To my big suprise, turns out that on and off are supported boolean values in YAML:

$ ruby -ryaml -e "puts YAML.load('on: hello')"
{true=>"hello"}

So YAML.load('on: hello') is the same as YAML.load('true: hello') 🤔 YAML is usually used in configuration files because it is easier to read and navigate than JSON but I also feel like some of the parsing behavior is unexpected as this is the second time I’m taking time to write down some thoughts about how YAML parsing in Ruby surprised me (see other post).

So does the YAML parser in the Ruby stdlib, Psych, have the ability to parse YAML in a more limited JSON-esque manner?
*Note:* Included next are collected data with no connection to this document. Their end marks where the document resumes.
## Ti₃Zn₂Sn (No. 123), on the lattice of Ti3Zn2Ga
HSEsol results
remark: without LO-TO splitting
ω_max(Γ): 276 cm⁻¹

## In₂Al₂SbAs₃ (No. 115), +1.5% uniaxial strain along [001], other dimensions held
DFT (LDA) results
remark: without LO-TO splitting
ω_max(Γ): 353 cm⁻¹

## InGaAl₂N₄ (No. 82), -1.5% biaxial strain in the (001) plane
CHGNet 0.3.0 (machine-learned potential) results
remark: without LO-TO splitting
ω_max(Γ): 618 cm⁻¹

## eta-AuSn4 (Ccce), +0.8% uniaxial strain along [100]
DFT-PBEsol results
remark: without LO-TO splitting
ω_max(Γ): 140 cm⁻¹

## GaO (I4/mmm)
DFT-PBEsol results
remark: without LO-TO splitting
ω_max(Γ): 573 cm⁻¹

## Mg3CuS3Se (Cm)
DFT-r2SCAN results
remark: without LO-TO splitting
ω_max(Γ): 364 cm⁻¹

## NaMoCl₆ (No. 148), +3% uniaxial strain along [0001], other dimensions held
DFT-PBEsol results
remark: without LO-TO splitting
ω_max(Γ): 358 cm⁻¹

## Hf₂SnGeO₈ (No. 65)
PET-MAD-S 1.6 (machine-learned potential) results
remark: without LO-TO splitting
ω_max(Γ): 802 cm⁻¹

## PtTe5 (Cmmm), at 4.5 GPa
rVV10 results
remark: without LO-TO splitting
ω_max(Γ): 153 cm⁻¹

## Al₅AsSb₄ (No. 82), at 1 GPa
DFT-r2SCAN results
remark: without LO-TO splitting
ω_max(Γ): 337 cm⁻¹

## Cs₂RbTlCl₄ (No. 139), +2% uniaxial strain along [001], other dimensions held
PBEsol+D3(BJ) results
remark: without LO-TO splitting
ω_max(Γ): 151 cm⁻¹

## YAlO3 (Imma)
r²SCAN+D3(BJ)-ATM results
remark: without LO-TO splitting
ω_max(Γ): 785 cm⁻¹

The YAML spec mentions JSON Schema which is different than JSON Schema used for validating JSON documents. Schemas in the context of YAML parsing is described as

A YAML schema is a combination of a set of tags and a mechanism for resolving non-specific tags.

As far as I can tell Psych does not support JSON Schema and I’m also not sure if that would even solve the challenges I have experienced with it. Ultimately I would like to have a simplified YAML parser which just

  • understands JSON scalar values: string, number, boolean and null
  • supports objects
  • treats all object keys as strings
  • supports arrays

Support for YAML aliases and anchors might also be useful but that’s basically all I would expect from a YAML parser for most use cases, especially in the context of configuration files.

When time permits I will try to dedicate some time in the near future to look into what it would take to build this simplified YAML parser. Building any kind of parser always feels overwhelming for me but hopefully it will be possible to leverage Psych to achieve this. Wish me luck!